Gluten Free Bread with Seeds

 

Gluten Free Bread with Seeds
Prep Time
10 mins
Cook Time
50 mins
Resting Time
30 mins
Total Time
1 hr
 

The result of wanting a healthier gluten free bread that wasn't heavy and stodgy.

Category: Bread
Style: Gluten Free
Keyword: gluten free bread, grainy gluten free bread
Quantity: 2 loaves
Author: sbaskitchen
Ingredients
  • 420 g brown rice flour
  • 165 g tapioca flour
  • 1 tbsp xanthum gum
  • 2 tsp salt
  • 1.5 tbsp sugar
  • 1.5 tbsp dry yeast
  • 2 tbsp pepitas
  • 2 tbsp sunflower seeds
  • 1 tbsp chia seeds
  • 1 tbsp quinoa seeds
  • 1 tbsp linseeds
  • 1 tbsp sesame seeds
  • 600 ml lukewarm water
  • 2 tbsp olive oil
  • 3 egg whites lightly beaten
  • 2 tsp vinegar
  • Canola spray to grease the pans
Instructions
  1. Using a stand mixer, blend the dry ingredients on low speed to combine.

  2. Add the water, olive oil, egg whites and vinegar to the dry ingredients.
  3. With the mixer on high, beat the mixture for 3 minutes.
  4. Spoon the dough into two loaf pans that have been sprayed with canola oil. Smooth the top with a wet spatula.
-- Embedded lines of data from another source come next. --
Surrogate-model predictions

Compound; Space group; Method; Result
Ga4PO8; C2/m; ML-r²SCAN; bulk modulus (K) 146 GPa
Bi2ZnO6; P42/mnm; ML-r²SCAN; transverse wave speed cT 2.66 km/s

Ag3Mn in Cm, (100) facet by ML-r2SCAN => surface energy σ 1.11 J/m^2
GeTe2 bilayer by ML-r2SCAN+rVV10 (remark: this method failed a lab check) => separation energy per unit area 0.334 J/m^2
Ce2Sr3O7 in I4/mmm by ML-r2SCAN => modulus of rigidity (G) 50 GPa
ordered Zr0.5Ti0.5O2 in Pca21, (120) facet by ML-r2SCAN => surface energy σ 1.31 J/m^2
TbSF in P4/nmm, Mg on Tb's site by ML-DD-RSH-CAM (remark: further charges may be stable; 4f levels left out) => charge-state transition level (1-/0) referenced to the VBM 0.47 eV
OsP2(001) [Pnnm] deposited on SnWO4(010) [Pnna] by ML-r2SCAN+rVV10 with HSE06 band edges => barrier height for holes going from OsP2 to SnWO4 0.82 eV
YZrSn2 in P4/mmm by ML-r2SCAN => K0 81 GPa
TiBaP2 in C2/c, (100) facet by ML-r2SCAN => surface energy σ 0.52 J/m^2
amorphous Si0.348C0.652:H (31 at.% H, density 2.395 g/cm³) by ML-r2SCAN+rVV10 (remark: a learned potential made the glass) => Young modulus 200 GPa
amorphous Ga0.5Si0.5O0.7N0.7 on GaN by ML-r2SCAN with hybrid band edges (remark: a learned potential made the glass; this method failed a lab check) => conduction-edge offset (Ga0.5Si0.5O0.7N0.7 relative to GaN) 1.47 eV
GeGaCo2 in Fm-3m by ML-r2SCAN => free-carrier plasma frequency 5.72 eV
ZnVPd2 in P4/mmm, (001) facet by ML-r2SCAN => electron work function 4.08 eV
amorphous Si66In34 oxide by ML-r2SCAN (remark: a learned potential made the glass) => DC dielectric constant 7.04
V3Be5O12F in P63/m by ML-r2SCAN => me* 13.6 m_0
NiGa/Si(001), with interfacial Pd by ML-r2SCAN => interfacial energy per unit area (γ_int) 0.47 J/m^2
In2Pd3Mn in Cmmm, (010) facet by ML-r2SCAN => electron work function 4.48 eV
Ge dissolved in Cu at 550 K by ML-r2SCAN => Gibbs free energy of grain boundary segregation -0.39 eV
Zn2CaSb2 in P-3m1, Li dopant on a Ca site by ML-r2SCAN+rVV10 with HSE06 band edges (remark: further charges may be stable) => charge-state transition level (1-/0) referenced to the VBM 0.01 eV
crystalline ScRhN2 on amorphous ZrO2 by ML-r2SCAN (remark: a learned potential made the glass; this method failed a lab check) => effective work function (EWF) 3.94 eV
crystalline AlV on amorphous ZrO2 by ML-r2SCAN (remark: a learned potential made the glass) => unrelaxed W_sep 2.78 J/m^2
La(111) on TiSi(110) (FeB structure) by ML-r2SCAN+rVV10 (remark: this method failed a lab check) => interface separation energy 2.42 J/m^2
In3C2 in P321 by ML-r2SCAN => free-carrier plasma frequency 4.18 eV
junction between Ca0.5Pb0.5Zr0.75Sn0.25O3 and Ba0.5Ca0.5Sn0.75Ge0.25O3, strained to SrZr0.75Ge0.25O3 (001) by an ML model of a dielectric-dependent hybrid with spin–orbit coupling (remark: this method failed a lab check) => barrier height for electrons going from Ca0.5Pb0.5Zr0.75Sn0.25O3 to Ba0.5Ca0.5Sn0.75Ge0.25O3 -2.42 eV
1L-GaS contacted by Al(110) by ML-r2SCAN+rVV10 => unrelaxed work of adhesion 0.32 J/m^2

Machine-learning estimates for known or invented materials (not first-principles results).

ML-r²SCAN run on Al6YZr2 (space group P6/mmm) finished: small-sphere absorption in water over the 700–1350 nm range = 5.02 μm²/μm³
ML-r²SCAN+rVV10 run on BiSc4Se2Sn (space group Imm2) finished: small-sphere absorption in water over the 700–1350 nm range = 6.70 μm²/μm³
ML-r²SCAN run on Y2Ru5GePt2 (space group P4/mbm) finished: small-sphere absorption in water over the 700–1350 nm range = 3.76 μm²/μm³
ML-r²SCAN run on Si5Sr4Zn3 (space group P-6m2) finished: small-sphere absorption in water over the 700–1350 nm range = 6.72 μm²/μm³
ML-r²SCAN run on Ag9S4Ta (space group Cmmm) finished: small-sphere absorption in water over the 700–1350 nm range = 6.03 μm²/μm³
ML-r²SCAN run on Al5CaLa4 (space group P4/mmm) finished: small-sphere absorption in water over the 700–1350 nm range = 3.62 μm²/μm³
ML-r²SCAN run on Ca2CuGe6Ni28Pt (space group C2/m) finished: small-sphere absorption in water over the 700–1350 nm range = 3.81 μm²/μm³
ML-r²SCAN+rVV10 run on Pd2ZrTe6 (space group C2/m) finished: small-sphere absorption in water over the 700–1350 nm range = 5.72 μm²/μm³
ML-r²SCAN run on Y3Ga9Al2 (space group Immm) finished: small-sphere absorption in water over the 700–1350 nm range = 3.03 μm²/μm³
ML-r²SCAN run on MgPd20Ru2Si8U3 (space group C2/m) finished: small-sphere absorption in water over the 700–1350 nm range = 4.64 μm²/μm³
ML-r²SCAN run on BaCaMn2Si2 (space group P-3m1) finished: small-sphere absorption in water over the 700–1350 nm range = 5.03 μm²/μm³
ML-r²SCAN run on CaMg2Sr3 (space group P63/mmc) finished: small-sphere absorption in water over the 700–1350 nm range = 5.61 μm²/μm³
ML-r²SCAN run on Ga5Mn2Ti (space group I4/mmm) finished: small-sphere absorption in water over the 700–1350 nm range = 3.88 μm²/μm³
ML-r²SCAN run on AlMg (space group R32) finished: small-sphere absorption in water over the 700–1350 nm range = 1.25 μm²/μm³
ML-r²SCAN run on AuBa2Mg2Ta6Zr3 (space group P4/mmm) finished: small-sphere absorption in water over the 700–1350 nm range = 5.09 μm²/μm³
ML-r²SCAN run on SbSeTb (space group Pnma) finished: small-sphere absorption in water over the 700–1350 nm range = 4.00 μm²/μm³
ML-r²SCAN run on Cu3La2Pd (space group Pmm2) finished: small-sphere absorption in water over the 700–1350 nm range = 5.35 μm²/μm³
ML-r²SCAN run on BaRhZn2 (space group P-1) finished: small-sphere absorption in water over the 700–1350 nm range = 6.16 μm²/μm³
ML-r²SCAN run on CaCoMnSb2 (space group I-4m2) finished: small-sphere absorption in water over the 700–1350 nm range = 5.66 μm²/μm³
ML-r²SCAN run on Os2PuSi2 (space group I4/mmm) finished: small-sphere absorption in water over the 700–1350 nm range = 6.84 μm²/μm³
ML-r²SCAN run on Al2GeZr (space group P4/mmm) finished: small-sphere absorption in water over the 700–1350 nm range = 4.18 μm²/μm³
ML-r²SCAN run on AlCa4Sc4SnZn (space group C2/m) finished: small-sphere absorption in water over the 700–1350 nm range = 5.96 μm²/μm³
ML-r²SCAN run on La2Cu (space group I4/mmm) finished: small-sphere absorption in water over the 700–1350 nm range = 4.86 μm²/μm³
ML-r²SCAN run on GaRuSc4Y2 (space group I422) finished: small-sphere absorption in water over the 700–1350 nm range = 5.76 μm²/μm³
Task: estimate the ML-r²SCAN result for Y7ScAg8Ge8 in Pnma, #62.
Answer: Im ε_inter at ħω = 2 eV 22.3

Task: estimate the ML-r2SCAN+U result for Mn6Tl2FeO11 in Imma, #74.
Answer: maximum atomic magnetic moment μ_max 4.1 μB

Task: estimate the ML-r²SCAN result for Li2SiSe3 in Cmc21.
Answer: zero-point energy 41.4 meV per atom

Q: What does ML-r²SCAN give for a neutral Ag vacancy in AgTlGeSe4 in I-4?
A: The ΔM_tot per vacancy is 0.001 μB.

Q: What does ML-HSE give for Ca2CuUO6 in Cc, #9?
A: The ρ_calc is 5.82 g/cm3.

Task: estimate the ML-r²SCAN result for NiTi2Fe4As4 in Pm, #6.
Answer: plasma frequency along the direction where it is lowest 0.84 eV

Task: estimate the ML-HSE06 + SOC result for an In0.875Al0.125As0.9375P0.0625/GaP0.125Sb0.875 heterostructure (substrate: InAs(001)).
Answer: predicted Eg(In0.875Al0.125As0.9375P0.0625) 0.548 eV

Task: estimate the ML-r2SCAN+rVV10 result for CsMgSbCl6 in P312, #149.
Answer: hole mass parallel to the c-axis 22.6 m₀

Q: What does ML-r²SCAN give for Zr4TiBi4PPt4 in P-3m1, #164?
A: The T_lum (film thickness 10 nm) is 20.1 %.

Task: estimate the ML-r²SCAN result for BeTiFeCo in F-43m.
Answer: average interband contribution to Im(ε) in the 800–2500 nm range 32.8

Q: What does ML-r²SCAN give for IrRh2 in Cmcm, #63?
A: The Fermi-level density of states is 1.16 per eV per atom.

Task: estimate the ML-r²SCAN result for Hf6Zr9TiPt2Rh9 in I-4, #82.
Answer: net magnetic moment μ 0.001 μB per atom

# Values estimated by a neural network for real and hypothetical materials (not calculations)

formula	symmetry	functional	direct absorption onset at α = 1 μm⁻¹ [eV]
CsLa2Ag3Te5	No. 63	ML-r2SCAN+rVV10 shifted to the HSE06 gap	2.08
According to ML-r²SCAN, glassy Ta0.53Al0.25Ga0.22Ox (remark: a learned potential made the glass) has a zero-frequency dielectric constant of 13.1.

At the ML-r2SCAN+rVV10 with HSE06 band edges level, the CdZnTe2(100) [zincblende (110)]/GeSb2Te4(0001) interface shows a valence band discontinuity ΔE_v (positive if higher in CdZnTe2) of -0.52 eV.

According to ML-r²SCAN, Ta3Nb3SbAsS6 (P21/m) has a plasma frequency of 2.25 eV.

According to ML-r2SCAN+rVV10, ordered Cd0.75Hg0.25Te (R3m, #160) (remark: without LO-TO splitting) has a highest-frequency Γ mode without LO–TO splitting of 157 cm-1.

At the ML-r2SCAN+rVV10 level, BiCu3O4 (P3_121, #152) shows an estimated electronic band gap of 0.15 eV.

According to ML-r2SCAN+rVV10, the (110) facet of CdSb2O4 (P4_2/mbc, #135) has a VBM depth below vacuum of 6.27 eV.

According to ML-r2SCAN+rVV10, glassy Si-Nb-O-N (cation ratio Si:Nb = 85:15, N/(N+O) = 0.49) (remark: a learned potential made the glass) has a formation energy of -1.92 eV atom⁻¹.

According to ML-r²SCAN, the (10-11) facet of Li2Mg5Ti5Ru12 (P3m1, #156) has a WF of 3.75 eV.

At the ML-HSE06 level, BiCuPbO6 (P2/c) shows an electronic dielectric constant of 6.89.

At the ML-HSE06 level, V_Mg in Mg3WO6 (I4/mmm, #139) (remark: further charges may be stable) shows an acceptor ionization energy (0/1−) of 1.16 eV.

At the ML-r2SCAN+rVV10 with HSE06 band edges level, SnO monolayer supported on Ti3C2Cl2 (remark: this method failed a lab check) shows a φ_Bn of 2.50 eV.

At the ML-r2SCAN+U level, rubidium manganese fluoride (RbMnF3) (Pm-3m, #221) (remark: without LO-TO splitting) shows a highest-frequency Γ mode without LO–TO splitting of 370 cm-1.

According to ML-r²SCAN, CaGe9Ta3 (C2/m, #12) has a plasma frequency of 3.05 eV.

At the ML-r2SCAN+rVV10 with HSE06 band edges level, Pm-3m CuAu3(110) on C2/m In2Ge2O7(110) (remark: this method failed a lab check) shows a φ_Bn of 0.44 eV.

According to ML-r2SCAN+rVV10, Ag2GeTe4 (I4/mmm, #139) has a shear modulus of elasticity of 18.9 GPa.

According to ML-r²SCAN, Ca2IrCo3As4 (P3m1, #156) has a plasma frequency of 3.05 eV.

According to ML-r²SCAN, LuAsO4 (I41/amd) (temperature: 300) has an isotope-pure κ_ph at T = 300 K, averaged over directions (BTE, r2SCAN) of 11.1 W/m-K.

At the ML-r²SCAN level, FrCa2Mo2ReO12 (P2/c) shows an enthalpy of formation of -2.46 eV atom⁻¹.

At the ML-r²SCAN level, Ag5(AsO4)Te (P4/nmm, #129) shows a shear modulus of elasticity of 18.8 GPa.

At the ML-r²SCAN level, Y2Ni2GeOs4Pb (C2/m) shows a ρ(300 K) of 95 μΩ·cm.

According to ML-r2SCAN+rVV10, glassy Y-P-O-N (cation ratio Y:P = 62:38, N/(N+O) = 0.11) (remark: a learned potential made the glass) has a density (d) of 4.38 g/cm³.

At the ML-r²SCAN level, neutral V_O in H6C8IBrO4 (P2_1/c, #14) (oxygen chemical potential at its upper limit) shows an E_form of 2.06 eV.

According to ML-r2SCAN+rVV10, glassy Sn–Ge–As–Se (14 at.% Sn, 12 at.% Ge, 15 at.% As and 59 at.% Se) (remark: a learned potential made the glass) has a formation energy of -0.19 eV atom⁻¹.

At the ML-r2SCAN+rVV10 level, amorphous Si60Hf23Ti17 oxide (remark: a learned potential made the glass) shows a Young's modulus E of 76 GPa.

# Estimates from a network trained on simulations for known or invented materials (not first-principles results)

CuZnV4O12 (C2/c) was studied in ML-r²SCAN, where its predicted ∂Eg/∂(ln V) equals 1.07 eV.
Within ML-r²SCAN, Sc5RhPd4 (P4/mmm) is found to have a bulk/shear modulus ratio of 3.22.
NH4Te2 (I-42m) was studied in ML-r²SCAN+rVV10, where its plasma frequency along the direction where it is highest equals 4.40 eV.
Within ML-r²SCAN, a neutral mercury-site vacancy (V_{Hg}) in Pb3HgRu4O14 (R-3m) (μ_Hg at the Hg-rich limit) is found to have a change in total magnetization of 0.01 μB.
{"formula": "BaLu₂S₄", "sg": "Pnma, no. 62", "case": "S vacancy, in the growth limit that most favours this defect", "xc": "ML-r2SCAN+rVV10 with HSE06 band edges", "remark": "further charges may be stable", "defect formation energy with EF halfway between the VBM and CBM [eV]": -0.31}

Within ML-r2SCAN+rVV10 with HSE06 band edges, rock salt-structured KBr (001) with a Co (0001) overlayer is found to have an electron Schottky barrier of 2.26 eV.
Within ML-r2SCAN+rVV10 with HSE06 band edges, β-YF3-structured YF₃ (111) with a Pt₃Sn (111) overlayer is found to have an electron Schottky barrier of 4.79 eV.
Within ML-r2SCAN+rVV10 with HSE06 band edges, SrO-ended cubic perovskite-structured SrTiO₃ (001) with an Au (001) overlayer is found to have an electron Schottky barrier of 1.93 eV.
Al₂O₃ (01−12) (corundum type) with a K (110) overlayer was studied in ML-r2SCAN+rVV10 with HSE06 band edges, where its electron Schottky barrier equals 2.75 eV.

Approximate values from a learned model (not first-principles results)

crystalline Ti3AlN4 on a-ZrO2 by ML-DFT-r2SCAN (remark: a learned potential made the glass) => ideal work of separation with unrelaxed surfaces 2.2 J/m²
# Output of a DFT surrogate for possibly hypothetical materials (not calculations)

| Crystal | Space group | Theory | Result |
|---|---|---|---|
| ZrSiTe6 | Pm, monoclinic | ML-r2SCAN+rVV10 and r2SCAN | max. longitudinal piezo voltage constant g 85 mV m/N |
| PbK3F7 | Cm, monoclinic | ML-r2SCAN meta-GGA | reflectance in the transparent region below the gap 0.0351 |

Approximate values from a learned model for possibly hypothetical materials (not calculations).

mercury chromium sulfide (HgCr<sub>2</sub>S<sub>4</sub>) [C2/m, #12]
functional: ML-r²SCAN
predicted energy band gap: 0.9 eV

BeMgSi<sub>2</sub>As<sub>4</sub> [I-4, #82]
functional: ML-r²SCAN
optical permittivity ε<sub>opt</sub>: 10

Bi<sub>4</sub>Zn<sub>3</sub>Sb<sub>2</sub> [P-1, #2], antimony–zinc anti-site defect pair, charge: 0
functional: ML-r²SCAN
swap energy ΔE<sub>swap</sub> for two nearby atoms: 1.0 eV

ordered Sr<sub>0.5</sub>Ca<sub>0.5</sub>Si<sub>3</sub> [R-3m, #166], neutral Ca vacancy, Ca-rich
functional: ML-r²SCAN
formation enthalpy: 2.5 eV

Pb<sub>2</sub>SnMn<sub>6</sub>Mg<sub>3</sub>S<sub>12</sub> [P2<sub>1</sub>/m, #11], temperature: 300
functional: ML-r²SCAN+rVV10
direction-averaged phonon thermal conductivity of the isotopically pure crystal at room temperature from the Boltzmann transport equation with r2SCAN: 1.0 W m⁻¹ K⁻¹

Sc2InTe [P63/mmc]
functional: ML-r²SCAN
plasma energy ħω_p (r2SCAN): 3.0 eV

B<sub>25</sub>C<sub>6</sub>N<sub>25</sub> [Imm2, #44]
functional: ML-r²SCAN
remark: without LO-TO splitting
highest optical phonon frequency at Γ: 1533 cm^-1

junction between Ge<sub>0.90625</sub>Si<sub>0.09375</sub> and GaAs on a (001) InP substrate
functional: ML-HSE06 + SOC
remark: this method failed a lab check
valence band offset (Si<sub>0.09375</sub>Ge<sub>0.90625</sub> relative to GaAs): 0.5 eV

  5. Lay out a piece of plastic wrap and lightly spray with canola oil. Place this lightly (oiled side down), over the dough, and set to rise in a warm place until doubled in size.
  6. Preheat oven to 210˚C.
  7. Bake for 45 minutes.

  8. Remove from the pans and allow to cool on a wire rack.
Notes
  • The mixture is quite sticky (a friend likens it to whipped cream!), and I find that the best way to get it into your baking pans is to use a plastic spatula. I have a jug of warm water on the side and dip the spatula into the water each time, this stops the dough from sticking to the spatula. The dough rises quite fast and will at least double in size.
  • You could sprinkle the batter with seeds if you wish.